The intended abolition of dividend tax has led to much discussion, particularly as the government has made little effort to conceal the fact that the decision was partly prompted by business opportunism: four large multinationals, including the former employer of the Prime Minister and the Minister of Finance, appear to have stated in a letter that their decision on whether or not to remain in the Netherlands also depends on the decision on whether or not to abolish the dividend tax. The fact that this measure should be seen in conjunction with plans to counteract letterbox structures, that withholding taxes on interest and royalties will be introduced on outbound financial flows to countries with very low taxes and that equity financing will become more attractive by limiting the deductibility of debt, has made little impression in the media to date. This in itself is not surprising – bad news sells better – but we must bear in mind that the abolition—and even more so in terms of numbers: primarily also benefits SMEs. These entrepreneurs-with-private companies will be able to pay dividends more often. Why: because it’s cheaper.
Dividend Tax, what do neighbouring countries pay?
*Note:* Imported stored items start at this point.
crystal & space group & system & functional & remark & result \\
\hline
tetragonal Nb$_{2}$FePt$_{9}$ & No. 107 & - & ML-DFT-r2SCAN & - & unscreened plasma frequency 2.70 eV \\
In$_{0.5625}$Ga$_{0.4375}$As$_{0.9375}$P$_{0.0625}$/AlGaSb (Al fraction 0.125) heterojunction, strained to In$_{0.6875}$Ga$_{0.3125}$As (001) & - & - & ML-HSE06 + SOC & this method failed a lab check & ΔE$_{v}$ (In$_{0.5625}$Ga$_{0.4375}$As$_{0.9375}$P$_{0.0625}$ relative to Al$_{0.125}$Ga$_{0.875}$Sb) -0.69 eV \\
rhombohedral ordered Hg$_{0.5}$Cd$_{0.5}$Te & No. 160 & Cd_Hg + Hg_Cd antisite pair, charge: 0 & ML-r²SCAN+rVV10 & - & antisite pair formation energy (nearby sites) 0.00 eV \\
amorphous Al0.9Zn0.1O1.45 on GaN & - & - & ML-r²SCAN with hybrid band edges & a learned potential made the glass; this method failed a lab check & ΔE$_{c}$ (Al$_{0.9}$Zn$_{0.1}$O$_{1.45}$ relative to GaN) 2.27 eV \\
β-Al$_{1.25}$In$_{0.5}$Ga$_{0.25}$O$_{3}$/β-(In$_{0.125}$Ga$_{0.875}$)$_{2}$O$_{3}$ heterojunction, strained to β-AlIn$_{0.25}$Ga$_{0.75}$O$_{3}$ (010) & - & - & an ML model of a dielectric-dependent hybrid + SOC & this method failed a lab check & ΔE$_{c}$ (β-In$_{0.25}$Ga$_{1.75}$O$_{3}$ relative to β-Al$_{1.25}$In$_{0.5}$Ga$_{0.25}$O$_{3}$) -0.63 eV \\
single-layer PbI$_{2}$ in contact with Ag (100) & - & - & ML-r²SCAN+rVV10 & - & work of adhesion W$_{adh}$ for rigid separation 0.40 J m⁻² \\
cubic nickel monogermanide(110) & No. 221 & - & ML-DFT-r2SCAN & - & specific surface energy 0.40 J m⁻² \\
tetragonal Ga$_{4}$SnSb$_{2}$Te & No. 121 & fluorine at an interstitial site (F$_{i}$) & an ML model of the study of a defect (r²SCAN+rVV10, against HSE06's band edges) & further charges may be stable & ΔE$_{f}$ of the defect at midgap under optimal growth conditions for its formation 1.16 eV \\
Be3CdCo4O8 & P-1 & (111) surface & an ML model of the study of adsorption in HSE06 (starting from r²SCAN's structures) & - & H adsorption energy (HSE06) -0.02 eV \\
cubic CsPaO$_{3}$ & No. 221 & - & ML-DFT-r2SCAN & - & conduction-band effective mass 12.3 m₀ \\
ZrAsN & Cmcm & neutral Zr vacancy, Zr-rich & ML-DFT-r2SCAN & - & formation energy 6.22 eV \\
a-Ge$_{0.23}$Sb$_{0.14}$Se$_{0.33}$S$_{0.3}$ & - & - & ML-r²SCAN+D3 & a learned potential made the glass & formation energy per atom (ΔE$_{f}$) -0.22 eV atom⁻¹ \\
Sc5Si3 on Si(001), with segregated As & - & - & ML-r²SCAN with HSE06 band edges & this method failed a lab check & electron injection barrier 0.18 eV \\
AlSn2NbO6 & R3 & (0001) surface & ML-DFT-r2SCAN & - & specific surface energy 0.03 J m⁻² \\
In$_{0.4375}$Ga$_{0.5625}$As$_{0.0625}$P$_{0.9375}$/InGaP (In fraction 0.6875) heterojunction, strained to GaAs (001) & - & - & ML-HSE06 + SOC & this method failed a lab check & ΔE$_{v}$ (In$_{0.4375}$Ga$_{0.5625}$As$_{0.0625}$P$_{0.9375}$ relative to In$_{0.6875}$Ga$_{0.3125}$P) -0.03 eV \\
orthorhombic Sc$_{2}$TiO$_{5}$(103) & No. 62 & - & ML-DFT-r2SCAN & - & specific surface energy 0.98 J m⁻² \\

The new government aims to reduce the dividend tax from 15% to 0% as from 2019.
An overview of currently applicable general dividend tax rates in EU countries.
Finally, the topic of pensions, which has its own paragraph (2.2). It contains no fewer than twelve proposals/intentions, which could cause some confusion as the introduction to the paragraph states that the SER is examining the possibility of a personal pension capital combined with the preservation of collective risk-sharing, and that the SER will shortly issue an advisory report on this subject that the government will study—at least, that is my assumption. I believe that this is one of the most fundamental pension issues in the coming years. However, anyone who reads further will notice that the proposals and intentions are very general in nature, such as’ Conditional pension accrual remains a responsibility of the social partners’ and the statement that the government ‘devotes attention to transparency and control of implementation costs’. It is almost impossible to disagree with that.
“In the current pension system the poorly qualified pay for the highly qualified and the young pay for the old…”
“Well… so far it sounds like a fair system”
The coalition agreement thus offers something for everyone. There is no ‘great story’, which with four different parties—two collectivist, two individualistic, two liberal, two conservative—is not surprising. The coalition agreement does, however, show that the parties have listened and that they recognise the bottlenecks in various areas that affect the daily lives of many people, and I believe that that’s a plus point. We’ll continue to closely follow legislative initiatives in the area of employment and enterprise with great interest.